A local church asks to hold a young adults’ dance at a golf club’s banquet facility. The club agrees to donate the cost of using the facility to the church, but requires a $2 million general liability Certificate of Insurance.
Although the church supplies the Certificate, it fails to provide proof of Sexual Molestation coverage. A teenage girl is molested in a vacant room at the club, which is an exclusion on the club’s General Liability policy. The insurance company denies the claim. The club is then named in a lawsuit and pays more than $350,000 in damages.
This case history illustrates two significant issues: using insurance and contracts to transfer risk. First, the club’s general liability policy left the club exposed by not having coverage for a serious risk.

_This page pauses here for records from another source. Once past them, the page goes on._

Calculated properties

TASK gives tetragonal AlB2N2P [I-4m2, No. 119] (ε_[001] = +3%, uniaxial) a calculated VBM–CBM gap of 1.75 eV.
DD-r2SCANH predicts that AgTlGeF6 [P312] (-1.5% biaxial strain in the (0001) plane) has a calculated VBM–CBM gap of 7.73 eV.
DFT-HSE06 gives tetragonal Ag3LaLuSc [I4/mmm, No. 139] a calculated VBM–CBM gap of 0.00 eV.
HISS predicts that triclinic OsP4Si4 [P1, No. 1] (ε_[010] = +3%, uniaxial) has a calculated VBM–CBM gap of 2.46 eV.
r2SCAN0 gives 4H-GaSe ([1-100] axis strained by +2%, remaining dimensions unchanged) a calculated VBM–CBM gap of 2.51 eV. In the lab, GaSe (P63mc) shows a band gap of 2.3 eV (film, 3 layers, 77 K, scanning tunnelling spectroscopy).
GW (G₀W₀@HSE06) gives Cu2CdIn2Se3S2 [Cm] a calculated VBM–CBM gap of 0.76 eV.
HISS predicts that trigonal CGe5Si2 [P3m1, No. 156] (ε_[11-20] = -0.75%, uniaxial) has a calculated VBM–CBM gap of 0.00 eV.
optPBE-vdW predicts that β-Li3Sb (shear strain of +1.2% between the [110] and [001] directions) has a calculated VBM–CBM gap of 0.80 eV. Experimentally, unstrained Li3Sb (β, Fm-3m) has a band gap of 1.25 eV.
CAM-B3LYP gives K3Lu3Se4S2 [C2/m] a calculated VBM–CBM gap of 5.92 eV.
BLYP predicts that MgCdS2 [P-4m2] (-1.2% biaxial strain in the (001) plane) has a calculated VBM–CBM gap of 1.91 eV.
DD-PBE0 gives monoclinic Pb2Se3Zn [Cc, No. 9] a calculated VBM–CBM gap of 1.36 eV.
rMGGAC predicts that triclinic F2SSeZn2 [P1, No. 1] has a calculated VBM–CBM gap of 2.62 eV.
DD-RSH-CAM gives Sc2GaN3 [I4/mmm] a calculated VBM–CBM gap of 1.77 eV.
HSE12s predicts that orthorhombic PbSbY2Zr2 [Imma, No. 74] has a calculated VBM–CBM gap of 0.00 eV.
PBEsol+DMFT gives orthorhombic AsCo2GeY [Fmm2, No. 42] a calculated VBM–CBM gap of 0.00 eV.
r2SCAN+rVV10 gives TiTaMg2 [P4/mmm] a calculated VBM–CBM gap of 0.00 eV.
r2SCAN+rVV10 predicts that rhombohedral S2Sc2Te [R3m, No. 160] has a calculated VBM–CBM gap of 0.31 eV.
DD-r2SCANH predicts that Mg3CdO4 [Cmmm] (at 15 GPa) has a calculated VBM–CBM gap of 5.83 eV.
r2SCAN+D4 gives tetragonal AgInMg2Se4 [I-42m, No. 121] (at 3 GPa) a calculated VBM–CBM gap of 1.85 eV.
HISS predicts that rhombohedral BiS2Sc3Te4 [R3m, No. 160] has a calculated VBM–CBM gap of 1.53 eV.
DFT-HSE06 predicts that BeCd2Se3 [Cc] has a calculated VBM–CBM gap of 2.26 eV.
TPSSh gives BaMg2Sb2 [P-3m1] a calculated VBM–CBM gap of 1.38 eV.
WC predicts that tetragonal BeS2Zn [P-4m2, No. 115] has a calculated VBM–CBM gap of 2.97 eV.
DFT-HSE06 gives Ag2CdI4 [I-42m] a calculated VBM–CBM gap of 2.97 eV.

First-principles data

Crystal	Space group	System	Functional	Result	experiment
CaMg2Bi2	P-3m1	+1.5% isotropic strain within the (0001) plane	DFT-PBEsol	lowest Γ-point phonon frequency excluding acoustic modes (imaginary reported as negative) 55.87 cm-1; Tr(κL)/3 at 300 K 3.748 W m⁻¹ K⁻¹; lattice thermal conductivity κ⊥ (normal to c) at 300 K 3.737 W m⁻¹ K⁻¹; lattice thermal conductivity in the c direction at 300 K 3.770 W m⁻¹ K⁻¹; average lattice thermal conductivity of the isotopically pure crystal at 300 K 3.765 W m⁻¹ K⁻¹	unstrained CaMg2Bi2 (P-3m1): thermal conductivity 2.91 W/(m K) (polycrystal, 295 K, less the electrons' part, measured total less Wiedemann-Franz electronic part); unstrained CaMg2Bi2 (P-3m1): thermal conductivity 2.9 W/(m K) (polycrystal, 302 K, less the electrons' part)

Second, the club’s contract with the church was faulty. It did not make sure a critical risk was transferred to the church. This failure puts the club in a costly financial sand trap.
This case history is no exception. It’s an example of what occurs unnecessarily by not giving careful attention to protecting an organization’s assets.
What to do to Protect Business Assets
1. Understand and use Certificates of insurance
While Certificates of Insurance verify such information as policy coverages, expiration dates, descriptions and limits of coverages, and any endorsements, it’s important to point out that they do not transfer risk.
Most importantly, however, before accepting a Certificate of Insurance, your insurance broker should review it to make sure the insurance provisions give you proper protection for meeting the requirements of the contract. You should also be aware that a Certificate of Insurance has a significant limitation: it only reflects coverages that are in effect on the day it’s issued.